This is the season of desire.
“O, that you would tear open the heavens and come down!” —that’s how the church year begins. “O, that you would tear open the heavens!” Like a child tearing wrapping paper on Christmas morning to get at the gift beneath. “O come, O come Emmanuel… Come, Wisdom, Come, Desire of nations…” We need you.
It’s a hard thing to admit.
But this is how we begin anew, with this cry from the depths, a cry of raw longing for the One who is both with us and beyond us. Source of our helpless yearning, and its answer.
Interesting, isn’t it, the way our culture transmutes that longing every year into craving for more stuff? Is it the invitation into Love’s mystery that sets off this frenzy of consuming within us and around us—blazing lights, frantic busyness, crowds, displays, loudspeakers to muffle our misgivings in the same sentimental tunes… and enthroned amidst it all, the jolly god of having and wanting, clad in red, drawing us in, claiming our hearts, promising to satisfy our emptiness once and for all…
Meanwhile, off to the side, the child lies in the manger—empty-handed, naked, helpless, homeless, and in need. He brings no host present because he is the gift, wrapped in torn strips of cloth. The gift and the giver both. The immeasurable longing, and its answer. What is his desire for us? What cry from his depths is trying to make itself heard through the honking horns and the 97th repetition of “All I Want for Christmas Is You”?
Or maybe that is the cry.
Whose desire is for whom, at Christmas time? Is it our desire for God, or God’s for us?

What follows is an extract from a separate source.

Simulation summary

1. (OH + H)/Si(100)-(2×1) (one pair per dimer, all OH on one side of the row), surface Si atom (bonded to 4 Si; 2.8 Å below the surface's top heavy atom; one of 8 alike): PBEsol ΔSCF on r²SCAN+rVV10 geometries Si 2p3/2 ionization potential (IP, relative to vacuum, aligned to one experimental line) 103.64 eV, silicon 2p3/2 core-electron binding energy shift (ΔCEBE) from the same level in the substrate -0.07 eV
2. Si-terminated bare CoSi2(111) surface (outermost trilayer Si-Co-Si), surface Si atom (bonded to 3 Co and 2 Si, and to Cl and Hf of the adsorbate; level with the adsorbate-free surface's top heavy atom; one of 2 alike) beside intact adsorbed HfCl4, at a coverage of 0.91/nm²: PBEsol ΔSCF on r²SCAN+rVV10 geometries (remark: its lab check passed, but had no case like this; at best metastable, as a reacted form is lower) Fermi-referenced Si 2p3/2 XPS binding energy calibrated to a single measured peak 99.60 eV, silicon 2p3/2 core-electron binding energy shift (ΔCEBE) from the same level in the substrate 0.03 eV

This Advent season, instead of the usual word of one or two syllables, my prayer in meditation is this: “You are the desire of my heart.”
You, and not my cravings or my anxiety or my resentments or my sense of responsibility or my lurking shame or my need to please or even my insatiable need to understand…

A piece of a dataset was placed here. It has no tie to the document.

Simulation summary

Ca3Ga2N4 in C2/c, H interstitial (H(i)) / r2SCAN with HSE06 band edges / transition level above valence band (+1/-1): 1.98 eV / transition level below conduction band (+1/-1): 1.20 eV
Ag2NiRhF8 in P2/m / r²SCAN / site moments (Ag): -0.20 μB / site moments (Ni): 1.55 μB / site moments (Rh): -0.13 μB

You are the desire of my heart.
Sometimes it is me saying it to Jesus. Sometimes it is Jesus saying it to me: You are the desire of my heart... not your dotted i's or crossed t's, not your oh-so-consciencious behavior or your guilt or your anxiety about letting me down or how nice a person you're able to be today, but you. You are the desire of my heart.
Really.
Come, Emmanuel, God with us. Come, desire of our hearts.